A few months earlier on June 6, 13-year-old Jasmine Lowe, a Girl Scout of Santa Elena, Cayo, was seen getting into a car not far from her home. She was never seen alive again. Her decomposing body was found in Cristo Rey Village. Doctor Mario Estradabran, at the time, said he could not determine the cause of death because of the advanced state of decomposition.

But Police caught a break less than two weeks later as Bert Vasquez, a businessman from Belize City, was arrested and charged after police caught him with an 11-year-old girl in the front seat of his car, reportedly with his pants down. When police searched the car, inside they found a ring belonging to Jasmine Lowe, reportedly given to her by her mother. In addition to Lowe’s murder, Police would go on to charge Vasquez – who had thrice been remanded for aggravated assault, twice against young women – with a slew of charges after receiving 11 other complaints from young women in the Cayo District.

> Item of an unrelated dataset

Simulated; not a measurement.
{"formula": "Eu3MnAlS7", "space_group": "P6_3", "property": "relaxed structure and formation energy", "method": {"name": "r²SCAN", "program": "dft", "known_error": "On magnetic metals in our tests, it missed measured formation enthalpies by 0.08 eV per atom and volumes by 2% on average. Its competing phases and elements may have used any of our builds. Put on one zero, their energies agreed within 0.13 meV per atom in nine of ten, but about one magnetic run in fifty ended in another state."}, "notes": ["A learned potential took the relaxation's first steps, and DFT finished it. No distortion of lower symmetry was looked for, except any that an order of spins or orbitals brings, so the crystal may be unstable against one.", "The hull is built from a list of measured and predicted phases of these elements, in the same method. Most of those were relaxed by a learned potential and then loosely by DFT, which in a few left the potential's cell as it was.", "In our tests the cohesive energies of 22 transition metals missed by 0.4 eV per atom on average, and a compound carries its elements' errors in proportion.", "The states at the Fermi level are averaged over about 0.1 eV.", "A label such as S1 counts that element's sites, in the structure's order.", "Our list of phases has no other structure of this formula, so none was compared.", "r²SCAN can make the volume of a compound of divalent Eu 5% too small.", "r²SCAN can give a metal moments that are too large, or that the real one lacks, and can choose the wrong order."], "caution": "Some of these results are doubtful; see the notes after them.", "values": {"formation_energy_eV_per_atom": -1.743, "energy_above_hull_meV_per_atom": 12, "cohesive_energy_eV_per_atom": 4.58, "band_gap_eV": 0.0, "states_at_fermi_level_per_eV_per_atom": 1.0, "unenhanced_sommerfeld_coefficient_mJ_per_K2_per_mol_of_atoms": 2.36, "density_g_per_cm3": 4.68, "volume_Å3_per_atom": 22.54, "magnetic_order": "ferromagnetic", "kind_of_order_is_decided_in_this_method": true, "net_moment_μB_per_formula_unit": 23.0, "dimensions_of_bonding": 3, "is_polar": true, "nearest_neighbours_Å": {"Al–S": 2.21, "Mn–S": 2.4, "Eu–S": 2.82}, "neighbours": {"Eu": "7 S at 2.82 to 3.04 Å [1 more S at 3.89 Å]", "Mn": "6 S (3 at 2.40 and 3 at 2.48 Å) [MnS₆ octahedron, angles 82 to 96°]", "Al": "4 S (1 at 2.21 and 3 at 2.24 Å) [AlS₄ tetrahedron, angles 105 to 113°]", "S1": "1 Al at 2.21 Å and 3 Eu at 2.83 Å", "S2": "2 Mn at 2.40 and 2.48 Å (79° apart) and 3 Eu (1 at 2.96, 1 at 3.03 and 1 at 3.04 Å)", "S3": "1 Al at 2.24 Å and 3 Eu (1 at 2.82 and 2 at 2.93 Å)"}, "shortest_distances_of_other_pairs_Å": {"Mn–Mn": 3.1, "Eu–Mn": 3.59, "Eu–Al": 3.61}, "lowest_mixture_of_other_formulas": [{"formula": "Eu2AlS4", "space_group": "Pnma", "share_of_atoms": 0.583, "formation_energy_eV_per_atom": -1.95, "structure_is_by_analogy": true}, {"formula": "Eu3S4", "space_group": "I-43d", "share_of_atoms": 0.194, "formation_energy_eV_per_atom": -2.19, "structure_is_from": "the Materials Project"}, {"formula": "MnS2", "space_group": "P-3m1", "share_of_atoms": 0.167, "formation_energy_eV_per_atom": -0.782, "structure_is_by_analogy": true}, {"formula": "MnS", "space_group": "F-43m", "share_of_atoms": 0.056, "formation_energy_eV_per_atom": -1.12, "structure_is_from": "the Materials Project"}], "energy_above_that_mixture_meV_per_atom": 12}, "structure": {"cell": {"a": 10.039, "c": 6.198}, "sites": [["Eu", "6c", 0.1429, 0.3875, 0], ["Mn", "2a", 0, 0, 0.3183], ["Al", "2b", "1/3", "2/3", 0.4224], ["S", "2b", "1/3", "2/3", 0.7796], ["S", "6c", 0.0835, 0.2151, 0.5775], ["S", "6c", 0.1, 0.5848, 0.2789]], "relaxed_in": "r²SCAN", "before_relaxation": {"source": "a guess, made by putting other elements into another crystal's structure, and relaxing or resizing it with learned potentials", "space_group": "P6_3", "cell": {"a": 10.091, "c": 6.22}, "sites": [["Eu", "6c", 0.1431, 0.3884, 0], ["Mn", "2a", 0, 0, 0.3297], ["Al", "2b", "1/3", "2/3", 0.4225], ["S", "2b", "1/3", "2/3", 0.779], ["S", "6c", 0.0856, 0.214, 0.5906], ["S", "6c", 0.1014, 0.5866, 0.2788]]}}, "notes_on_the_results": {"notes": ["Through its 7 S, Eu shares a face with 1 Mn, edges with 4 Eu, 1 Mn and 1 Al, and corners with 6 Eu, 1 Mn and 2 Al. Through its 6 S, Mn shares faces with 3 Eu and 2 Mn, edges with 3 Eu, and corners with 3 Eu. Through its 4 S, Al shares edges with 3 Eu, and corners with 6 Eu.", "The formation energy is relative to distorted bcc Eu (antiferromagnetic in r²SCAN), antiferromagnetic δ-Mn (lower in r²SCAN than its usual form), fcc Al and orthorhombic S₈.", "The MnS in the mixture lies 45 meV per atom below its usual form, which is in space group Fm-3m (COD 9008675).", "The relaxed crystal is itself among the listed phases, one built by analogy with a form of Sm₃MnAlS₇.", "The Mn ions lie on a symmetry axis and, by a rough count from the net moment, may have their d level partly filled. Uniform strains that split it led to no clearly lower state, but no run started from a Jahn–Teller distortion that alternates from ion to ion. So r²SCAN could have missed a gap that needs such a distortion, or an order of the orbitals or charges.", "Any gap is under 0.05 eV, as the valence and conduction bands touch or nearly do. r²SCAN puts europium's filled 4f states too high, which often closes a gap, and then makes its magnetic order unreliable. In that functional the crystal's electrons nearly fill whole bands, so the real one may well be a semiconductor."]}, "run_times": {"relaxation_and_ground_state": ["The learned potential PET-OMat, first guess at the structure, which DFT may not use (24 atoms): 12 s on 4 vCPUs (Intel Xeon).", "r²SCAN single point, 2 runs (24 atoms, 36 k-points, spin-polarised): 55 s and 60 s (light settings) on 4 vCPUs (Intel Xeon).", "r²SCAN single point, 16 runs (spin-polarised): from 13 s (24 atoms, 96 k-points, light settings) to 6.5 min (96 atoms, 24 k-points, light settings) on 16 vCPUs, summing to 21 min.", "r²SCAN relaxation (24 atoms, 96 k-points, spin-polarised, 6 steps): 69 s on 16 vCPUs (Intel Xeon).", "r²SCAN single point with band energies, 2 runs (24 atoms, 288 k-points, spin-polarised): 93 s (bands at 18 k-points) and 3.6 min (bands at 86 k-points) on 16 vCPUs (Intel Xeon).", "Together these used 7.3 vCPU-hours."]}}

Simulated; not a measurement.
{"formula": "Ni31Si12", "space_group": "P321", "property": "the elastic constants, and the bulk, shear and Young's moduli, in a hybrid", "method": {"name": "small strains in a hybrid, starting from the crystal as relaxed in B3LYP", "program": "dft", "run_in": "B3LYP", "as_run": ["The DFT code strained the relaxed crystal in B3LYP. Its stresses are corrected for a coarse k-mesh by runs of r²SCAN. r²SCAN has next to no gap there, so a second coarse mesh checks that correction. With unscreened exchange a metal's shear constants may be further off."], "in_general": "The crystal is strained slightly along each independent direction, in the hybrid that relaxed it and its own magnetic order. Each cell's atoms are relaxed on a coarse k-mesh, and r²SCAN's change of stress on a fine one corrects for that, except in a magnetic or correlated insulator, or where a strain nearly closes r²SCAN's gap. The moduli are Hill's means at 0 K. The DFT code relaxes the crystal and each strained cell's atoms, and gives the stresses. Our own scripts combine them and fit the constants.", "caveats": ["Those differ slightly, which adds to the error of any difference between the runs, and can by itself fail a check."]}, "caution": "Some of these results are doubtful; see the notes after them.", "structure": {"cell": {"a": 6.656, "c": 12.439}, "sites": [["Ni", "1a", 0, 0, 0], ["Ni", "2c", 0, 0, 0.4044], ["Ni", "2d", "1/3", "2/3", 0.0638], ["Ni", "2d", "1/3", "2/3", 0.5766], ["Ni", "6g", 0.0415, 0.3578, 0.1933], ["Ni", "6g", 0.0418, 0.7035, 0.6979], ["Ni", "6g", 0.072, 0.6931, 0.9049], ["Ni", "6g", 0.0899, 0.4201, 0.4066], ["Si", "2c", 0, 0, 0.2132], ["Si", "2d", "1/3", "2/3", 0.2745], ["Si", "2d", "1/3", "2/3", 0.7757], ["Si", "3e", 0.352, 0, 0], ["Si", "3f", 0.6791, 0, 0.5]], "relaxed_in": "B3LYP", "starting_structure": "a measured one from the Crystallography Open Database"}, "values": {"bulk_modulus_in_GPa": 183, "shear_modulus_in_GPa": 47, "Young's_modulus_in_GPa": 129}, "notes_on_the_results": {"notes": ["The DFT code strained the relaxed crystal in B3LYP. Its stresses are corrected for a coarse k-mesh by runs of r²SCAN. r²SCAN has next to no gap there, so a second coarse mesh checks that correction. With unscreened exchange a metal's shear constants may be further off.", "Elastic constants in GPa (atoms relaxed under strains of about 2%, x along a and y in the plane of a and b): C₁₁ = 252, C₁₂ = 159, C₁₃ = 150, C₃₃ = 233, C₄₄ = 48.3, C₁₄ = −6.0.", "A polycrystal, by Hill's mean: bulk modulus 183 GPa, shear modulus 46.8 GPa, Young's modulus 129 GPa, Poisson's ratio 0.38.", "A strain moves atoms by up to 0.08 Å, so a constant may depend on the strain's size.", "With 18 k-points on the coarse mesh in place of 9, the bulk and shear moduli are 183 and 50.8 GPa, and single strains' stiffnesses move by up to 13%.", "Held at B3LYP's lattice and not its own, and with its atoms relaxed, r²SCAN gives a bulk modulus of 180 GPa and a shear modulus of 64.7 GPa."], "on_the_method": {"caveats": ["With 18 k-points on the coarse mesh in place of 9, the bulk and shear moduli are 183 and 50.8 GPa, and single strains' stiffnesses move by up to 13%."]}}, "run_times": {"this_calculation": ["r²SCAN relaxation in a fixed cell for the elastic constants, 5 runs (43 atoms, 405 k-points): from 12 min (5 steps) to 52 min (6 steps) on 16 vCPUs (AMD EPYC), summing to 2.8 h.", "B3LYP relaxation in a fixed cell for the elastic constants, 4 runs (43 atoms, 9 k-points): from 11 min to 23 min (both of those: 6 steps) on 32 vCPUs, summing to 64 min.", "r²SCAN single point for the elastic constants, 8 runs (43 atoms): from 23 s (9 k-points) to 40 s (18 k-points) on 4 vCPUs (AMD EPYC), summing to 4.1 min.", "r²SCAN single point for the elastic constants, 4 runs (43 atoms, 405 k-points): 9.3 to 17 min each on 16 vCPUs (Intel Xeon), summing to 47 min.", "B3LYP single point for the elastic constants, 4 runs (43 atoms, 18 k-points): 3.6 to 8.4 min each on 32 vCPUs, summing to 24 min.", "Together these used 105 vCPU-hours."]}}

Hundreds gathered outside of the San Ignacio Police Station on June 20 when Bert Vasquez was arrested and charged. The death of Jasmine Lowe triggered tremendous public outrage all across the country, and Cayo residents stood tall outside the courthouse demanding justice for her death, and an end to the crime and violence.

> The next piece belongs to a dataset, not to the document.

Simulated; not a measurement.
{"formula": "Fr2NaEuCl6", "space_group": "Fm-3m", "property": "refractive index and optical absorption", "method": {"name": "r²SCAN+rVV10 by independent particles, moved to HSE06's gap, without excitons, local fields, phonons or spin–orbit coupling", "program": "dft", "known_error": "We have no test on magnets, and in our tests on 54 other crystals with direct gaps over 1.2 eV, it missed the refractive index measured below the gap by 3% on average."}, "notes": ["Spin–orbit coupling, which is left out, splits a partly filled f shell, and may change the gap and this spectrum markedly.", "The onsets share the error of HSE06's gap. We have no test on trivalent europium, whose empty 4f level may set the gap, and in our tests on three chalcogenides of divalent europium, whose gaps start from 4f levels, HSE06 was 1 to 1.5 eV narrower than the measured gap.", "The remaining notes are on the crystal's structure and ground state.", "Nearly all the compounds of Fr from which the hull is built are copies of like elements' compounds, so a missing competing phase is likelier than usual.", "r²SCAN puts Eu's filled 4f levels too high, which narrows the gap of a compound of divalent Eu or closes it, and its volume can be 5% too small. It also binds trivalent Eu too weakly, by about 0.6 eV for each Eu atom beyond its usual error, in our test against measurement.", "Beside the open 4f shell of trivalent Ce, Eu or Yb, the gap in r²SCAN+rVV10 usually opens at the 4f levels, and was 4 to 8 times too narrow in our tests on five oxides.", "r²SCAN+rVV10 can choose the wrong magnetic order, or give one to a crystal that really has none."], "caution": "Some of these results are doubtful; see the notes after them.", "values": {"refractive_index_at_long_wavelengths": 1.69, "electronic_permittivity": 2.87, "refractive_index_at_589_nm": 1.75, "abbe_number": null, "onset_of_direct_absorption_at_1_per_μm_eV": 2.58, "onset_above_band_gap_eV": 0.08, "onset_of_direct_absorption_at_10_per_μm_eV": 7.74, "direct_absorption_at_589_nm_per_μm": 0, "efficiency_of_an_ideal_solar_cell_0.5_μm_thick_by_direct_absorption_percent": 10.3}, "structure": {"cell": {"a": 10.779}, "sites": [["Fr", "8c", 0.25, 0.25, 0.25], ["Na", "4a", 0, 0, 0], ["Eu", "4b", 0.5, 0.5, 0.5], ["Cl", "24e", 0.2521, 0, 0]], "relaxed_in": "r²SCAN+rVV10", "starting_structure": "a guess, made by putting other elements into another crystal's structure, with its cell estimated from like compounds, by learned potentials and a fit to DFT's volumes"}, "ground_state": {"method": "r²SCAN+rVV10", "program": "dft", "energy_above_hull_meV_per_atom": 0, "magnetic_order": "ferromagnetic", "kind_of_order_is_decided_in_this_method": false}, "notes_on_the_results": {"notes": ["Every transition is moved up by 2.07 eV, which makes the least direct gap 2.57 eV, as in HSE06. The band gap in HSE06 is 2.51 eV, and without phonons nothing is absorbed between the two.", "The transition across r²SCAN+rVV10's least direct gap, at L, is forbidden or nearly so: its Kane energy 2|p|²/m is under 0.01 eV. No transition at that point up to 3.0 eV higher has a mean Kane energy of 1 eV.", "The polarisations' onsets lie close together: their spread, from where one reaches 1 per μm to where all do, is 0.06 eV.", "Up to 10 eV, the mean ε₂, smoothed by 0.1 eV, has peaks of 0.76 at 2.8 eV, 0.46 at 4.5 eV and 2.7 at 9.1 eV.", "The mean index rises by 0.1364 from 656 to 486 nm, for an Abbe number of 5.5, which doesn't count, since the crystal absorbs at or near those wavelengths.", "Sunlight (AM1.5G) offers 6.1 mA/cm² above the band gap of 2.51 eV, of which a film 500 nm thick on a mirror, with no reflection at its front, absorbs 5.1 by direct transitions. With only the radiative loss of a perfect absorber with that gap, a film's efficiency would be 10.3%. That is as uncertain as the absorption near the edge.", "The shift exceeds the gap that it corrects, so the strength of the absorption near the edge is uncertain. Where that absorption is strong, the index is uncertain too, even at long wavelengths. In a magnet one shift for all transitions is crude, and those within an ion's own shell, which colour many such crystals, are missing. Its magnetic order, with its orbitals, has less symmetry than the given structure, and so adds to any difference between polarisations. Domains, or warmth, would average that part out. r²SCAN+rVV10 misplaces the f levels of Eu, so the transitions from or to them are unreliable.", "The order of its spins splits polarisations that the given structure makes alike, so the spread of the onsets is unsure, and the birefringence may owe something to that order.", "The remaining notes are on the crystal's structure and ground state.", "Its Eu has a moment of about 6 μB, which marks it as trivalent, or nearly so. The real trivalent ion has no moment in its ground state, since its orbital moment, which is left out here, cancels its spin. r²SCAN+rVV10 also puts its one empty majority-spin 4f level at or just above the Fermi level, which closes any real gap or makes it far too narrow.", "The magnetic order is undecided, since the lowest states are too close to rank with confidence. The spins lie 7.6 Å or more apart and hardly couple, so they would be paramagnetic at all but the lowest temperatures.", "A distortion to a lower symmetry strains the crystal by up to 0.8% and shifts atoms by up to 0.01 Å, which is averaged out in the structure that is given."]}, "run_times": {"this_property": ["HSE06 single point with band energies (10 atoms, 3×3×3 k-mesh, bands at 3 k-points, spin-polarised): 35 s on 32 vCPUs (Intel Xeon).", "r²SCAN+rVV10 single point with independent-particle optics (10 atoms, 5×5×5 k-mesh, 67 empty bands, k·p interpolation between the k-points, spin-polarised): 20 min on 4 vCPUs (Intel Xeon).", "r²SCAN+rVV10 single point with independent-particle optics (10 atoms, 5×5×5 k-mesh, 1 k-point for the optics, 26 empty bands, spin-polarised): 21 s on 16 vCPUs (AMD EPYC).", "Together these used 1.7 vCPU-hours."]}}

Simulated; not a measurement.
{"formula": "Ba3Pt2O7", "space_group": "Cc", "property": "band gap", "method": {"name": "HSE06, without phonons or spin–orbit coupling", "program": "dft", "known_error": "In our one test on a magnet of a 4d or 5d metal HSE06's gap was about 2 eV wider than the measured one, and in 44 magnetic insulators of 3d metals it missed by 0.7 eV on average."}, "notes": ["The least direct gap is taken within one spin.", "HSE06's band edges were sought on its k-mesh, at points where the ground state's bands lie at or near their edges, and where its own levels pointed to a narrower gap. So a place that symmetry doesn't fix is usually taken from those bands, and is only rough.", "HSE06 with spin–orbit coupling isn't set up here for magnets.", "Spin–orbit coupling, which is left out, may change this gap.", "Coordinates of k are in the reciprocal axes of the conventional cell.", "The remaining notes are on the crystal's structure and ground state.", "Without a U, r²SCAN can turn an insulating oxide or halide with moments into a metal.", "The magnetic orders were compared without spin–orbit coupling, which is strong on Pt, and can change which is lowest.", "r²SCAN can give a metal moments that are too large, or that the real one lacks, and can choose the wrong order."], "caution": "Some of these results are doubtful; see the notes after them.", "values": {"band_gap_eV": 0.66, "gap_type": "indirect, but nearly direct", "valence_top_at": "zone-boundary point k = (0.5, 0.5, 0)", "conduction_bottom_at": "Γ", "least_direct_gap_eV": 0.67, "least_direct_gap_at": "near k = (0.31, 0.86, 0)", "band_gap_with_spin_orbit_eV": null, "sizes_of_the_largest_moments_within_atomic_spheres_μB": {"Pt": 0.33, "O": 0.29}}, "structure": {"cell": {"a": 10.17, "b": 17.544, "c": 8.728, "beta": 90.67}, "sites": [["Ba", "4a", 0, 0.0033, 0], ["Ba", "4a", 0.0047, 0.3288, 1.0036], ["Ba", "4a", 0.1387, 0.4879, 0.7286], ["Ba", "4a", 0.1542, 0.1512, 0.2355], ["Ba", "4a", 0.162, 0.1674, 0.7481], ["Ba", "4a", 0.494, 0.1696, 0.9919], ["Pt", "4a", 0.2704, 0.333, 0.2457], ["Pt", "4a", 0.3359, 0.0137, 0.8549], ["Pt", "4a", 0.3331, 0.3326, 0.5843], ["Pt", "4a", 0.3371, 0.3365, 0.9067], ["O", "4a", 0.001, 0.1682, 0.9744], ["O", "4a", 0.0075, 0.4813, 0.4702], ["O", "4a", 0.0089, 0.1567, 0.5145], ["O", "4a", 0.1541, 0.0064, 0.7557], ["O", "4a", 0.1751, 0.3299, 0.7462], ["O", "4a", 0.2623, 0.0903, 0.9848], ["O", "4a", 0.2635, 0.4039, 0.4236], ["O", "4a", 0.2623, 0.4068, 0.0659], ["O", "4a", 0.2664, 0.2586, 0.4255], ["O", "4a", 0.2737, 0.2625, 0.0656], ["O", "4a", 0.3849, 0.0876, 0.3037], ["O", "4a", 0.3948, 0.4109, 0.7429], ["O", "4a", 0.3984, 0.0937, 0.7262], ["O", "4a", 0.4073, 0.2626, 0.7486]], "relaxed_in": "r²SCAN", "starting_structure": "a calculated one from the Materials Project"}, "ground_state": {"method": "r²SCAN", "program": "dft", "energy_above_hull_meV_per_atom": 85, "band_gap_eV": 0.0, "band_gap_with_spin_orbit_eV": 0.0, "magnetic_order": "ferromagnetic", "kind_of_order_is_decided_in_this_method": false}, "notes_on_the_results": {"notes": ["Both edges belong to the minority spin.", "HSE06 can hold up moments and open a false gap in a compound of a 4d or 5d metal that is really a metal, as many ruthenates and molybdates are.", "The structure was relaxed as a metal's, since r²SCAN leaves it no gap.", "The remaining notes are on the crystal's structure and ground state.", "The magnetic order is undecided, since the lowest states are too close to rank with confidence.", "The ground state's Fermi level lies about 0.5 eV below a gap of about 0.5 eV, with 4 holes between them for every 48 atoms."]}, "run_times": {"this_property": ["HSE06 single point with band energies, 3 runs (48 atoms, 12 k-points, spin-polarised): from 4.6 min (bands at 6 k-points) to 8.0 min (bands at 17 k-points) on 32 vCPUs (AMD EPYC), summing to 21 min.", "PBEsol+U single point (48 atoms, 6 k-points, spin-polarised): 12 s on 16 vCPUs (AMD EPYC).", "PBEsol+U single point, 3 runs (48 atoms, 6 k-points, spin-polarised): 41 s to 2.3 min each on 4 vCPUs, summing to 3.9 min.", "PBEsol+U search for the lowest filling of the orbitals (48 atoms, 6 k-points, spin-polarised, light settings): 5.1 min on 4 vCPUs (Intel Xeon 6975P-C).", "HSE06 single point with band energies (48 atoms, 12 k-points, bands at 6 k-points, spin-polarised): 14 min on 32 vCPUs (AMD EPYC).", "Together these used 19 vCPU-hours."]}}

If the weekend of April 20 was the scariest, then the weekend of November 23 was the bloodiest and the deadliest — 6 persons were killed. Police say that in the wee hours of Sunday, November 25, inside their Ladyville home, Jared Ranguy shot his stepfather, Robert Vellos, 73; stabbed to death his mother, 51-year-old Karen Skeen Vellos; and shot his sister, Tina Beth Skeen, 32. Police say Ranguy confessed to them that he would have killed himself, but the gun malfunctioned. Jared Ranguy, 26, is now reportedly on suicide watch in the Belize Central Prison in Hattieville.

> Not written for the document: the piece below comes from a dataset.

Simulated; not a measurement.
{"material": "amorphous Si₈₅B₁₅ at 2.456 g/cm³", "nominal_atomic_percent": {"B": 15.0, "Si": 85.0}, "how_its_cells_were_made": "Learned potentials (NEPs) cooled 6 melts of about 100 atoms (starting temperature 2300 to 2600 K) at 5.1 to 360 K/ps, at the stated density. Of several coolings of each, the amorphous one of lowest energy was annealed by the learned potential PET-MAD. The amorphous ones were 6 from NEP89. VASP, in r²SCAN+rVV10 without spin, then relaxed each glass's atoms at 0 K. Springs hindered gas molecules from forming while it was hot. The density is an input. So fast a quench leaves far more dangling bonds than a real film has, and the composition may really crystallise or unmix.", "cells": 6, "density": {"method": "It's an input.", "g_per_cm3": 2.46}, "pressure": {"method": "The static pressure at that density, in r²SCAN+rVV10 by our DFT code.", "known_error": "It was within 1.5 GPa of VASP's in 19 films. It depends on the quench, and isn't a prediction of a deposited film's stress.", "gpa": 1.9}, "thermal_conductivity": {"method": "Calculated by the harmonic theory of Allen and Feldman, in r²SCAN+rVV10 without spin, by our plane-wave PAW DFT code. That relaxed each cell's atoms again at its volume, to 0.003 eV/Å, and found its force constants by perturbation theory, at 500 eV and the k-point (¼, ¼, ¼). They were interpolated to 4×4×4 wavevectors. The long-ranged forces of the Born charges are left out in every cell, where the filled and empty levels at that k-point, which may be a defect's, lie within 0.5 eV, and the levels there are smeared by 0.05 eV. A mode's diffusivity sums its couplings to the others by the heat flux, and we gave that sum's delta function a Gaussian's standard deviation of 1.1 to 1.2 meV, which is four spacings of the lower half of the modes. The modes have Bose–Einstein statistics, and the structure is frozen at every temperature. Anharmonicity, the long free paths of sound waves, any electrons' heat and a film's interfaces are left out.", "known_error": "It failed its check, and can read far too low. For 17 films of silicon nitride, silicon and carbon at room temperature, it gave a median 0.7 of the measured value, and 0.4 to 1.0 for eight in ten. It told them apart no better than one constant does. Hydrogenated silicon came out at a third of the measured value, and a bulk diamond-like carbon at under a tenth. Three carbon films read 0.8 to 1.5 at room temperature, and 0.4 to 0.9 at 100 K.", "numerical_tests": "In tests on ten networks' cells, more k-points moved the value at 300 K by 1% or less, and the Born charges' forces by up to 3%. Twice the atoms raised silicon's by 11%. VASP's force constants, with our own sum, agreed within about 1% in one cell.", "cautions": ["Some of these results are doubtful; see the notes after them."], "at_300_k_w_per_m_k": 0.747, "its_standard_error_over_the_cells": 0.01, "by_cell_at_300_k_w_per_m_k": {"1": 0.723, "2": 0.701, "3": 0.781, "4": 0.734, "5": 0.787, "6": 0.758}, "thermal_diffusivity_at_300_k_mm2_per_s": 0.402, "by_temperature_w_per_m_k": {"100 K": 0.442, "150 K": 0.585, "200 K": 0.668, "250 K": 0.717, "300 K": 0.747, "400 K": 0.781, "500 K": 0.798, "600 K": 0.808}, "notes_on_the_results": {"cautions": ["In cells 5 and 6, halving or doubling the Gaussian changes the value at 300 K by 10 to 12%.", "In cells 2, 3, 4, 5 and 6, halving or doubling the Gaussian changes the value at 100 K by 11 to 19%."]}}, "minimum_thermal_conductivity": {"method": "Cahill and Pohl's formula, for comparison, with the speeds of sound from Voigt's averages of VASP's r²SCAN+rVV10 elastic constants. For those a learned potential proposed how the ions follow a strain.", "known_error": "For 17 films, the value at 300 K was a median 0.75 of the measured one, and 0.55 to 1.5 for eight in ten. It told them apart no better than one constant does.", "longitudinal_and_transverse_speeds_km_per_s": [8.04, 4.48], "at_300_k_w_per_m_k": 1.1, "at_high_temperature_w_per_m_k": 1.4}, "thermodynamics": {"method": "Our harmonic sums over the same r²SCAN+rVV10 modes of our DFT code, at constant volume.", "known_error": "They weren't checked against measurements. They leave out anharmonicity, expansion, the glass transition and the configurational entropy.", "heat_capacity_j_per_g_k": {"100 K": 0.301, "150 K": 0.471, "200 K": 0.601, "250 K": 0.693, "300 K": 0.758, "400 K": 0.839, "500 K": 0.883, "600 K": 0.91}, "vibrational_entropy_at_300_k_j_per_k_and_mole_of_atoms": 19.4, "zero_point_energy_mev_per_atom": 65.3}, "vibrations": {"method": "Our sums over the same harmonic r²SCAN+rVV10 modes and Allen–Feldman diffusivities of our DFT code, with the cells pooled. A participation ratio is 1 where all atoms share a mode's energy equally.", "known_error": "They weren't checked against measurements. In four cells of various glasses, VASP's wavenumbers agreed within about 5 cm⁻¹ (root mean square). So small a cell describes the lowest band poorly, and overstates a localised mode's participation ratio.", "columns": ["per cent of the modes", "their mean diffusivity in mm²/s", "per cent of the conductivity at 300 K", "their mean participation ratio at Γ"], "by_wavenumber_per_cm": {"0 to 100": [4.4, 1.309, 18.3, 0.39], "100 to 200": [25.4, 0.536, 41.9, 0.51], "200 to 300": [12.6, 0.529, 19.1, 0.43], "300 to 400": [16.6, 0.315, 13.4, 0.43], "400 to 500": [22.6, 0.132, 6.6, 0.34], "500 to 600": [9.2, 0.038, 0.7, 0.15], "600 to 700": [4.2, 0.009, 0.1, 0.04], "700 to 800": [2.8, 0.006, 0.0, 0.03], "800 to 900": [1.3, 0.002, 0.0, 0.03], "900 to 1000": [0.8, 0.0, 0.0, 0.03], "1000 to 1100": [0.2, 0.0, 0.0, 0.03]}}, "run_times": ["r²SCAN+rVV10 relaxation, perturbation theory and Allen–Feldman sums in our DFT code, 6 runs (97 to 104 atoms): 539 to 725 s each on 16 vCPUs (AMD EPYC)."]}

On that same day, Sunday, November 25, about 1:00 p.m. in an area where police and military personnel usually stand guard right across the street, as part of the new special crime-ridden areas initiative of the Belize government, William Felix Francis, 23, and his brother were relaxing inside their house adjacent to the Charles Bartlett Hyde Administration Building on Administration Drive, when a gunman entered the house and opened fire on Francis. He was shot about 9 times, one of which fatally wounded him.

His brother escaped the bloodbath by jumping through a window and running. Francis was a resident of Caye Caulker, and had just come to Belize City to visit his mother. Family members say he had no known enemies in the city.

Almost one month later on Monday, December 24, Police arrested and charged Ibrahim Smith for the murder of William Francis. As is often the case, Smith, who was remanded to the Hattieville Prison, is no stranger to the law.

In April of this year, Ibrahim Smith, of a Mopan Street address, was arraigned on charges of attempted murder, aggravated assault, use of deadly means of harm, and wounding, all of which he allegedly committed against Desmond Gonzalez. Gonzalez told police that at around 1 p.m. on Friday, April 23, he was walking on M&M Street in Lake Independence, just a few blocks behind the Administration Building, when he saw a white Honda Civic vehicle drive up and Smith – whom he had known for years – jump out of the car with a gun. Gonzalez said Smith fired several shots at him, hitting him twice in the arm, before making good his escape.

And two years ago in November of 2010, Ibrahim Smith was charged with manslaughter for the shooting death of Shenelle Reyes, a17-year-old student of Sadie Vernon High School. The incident happened inside Reyes’ house on Sibun Street in the “Back-a-town Area” of Belize City.

Police are optimistic that their new crime-ridden areas initiative, which involves cordoning off areas where crime is rampant and controlling who goes in and out of these areas, as well as searching of homes and residents, will pay dividends. A beleaguered public waits, hoping and praying 2013 is a better year, particularly where crime and violence are concerned.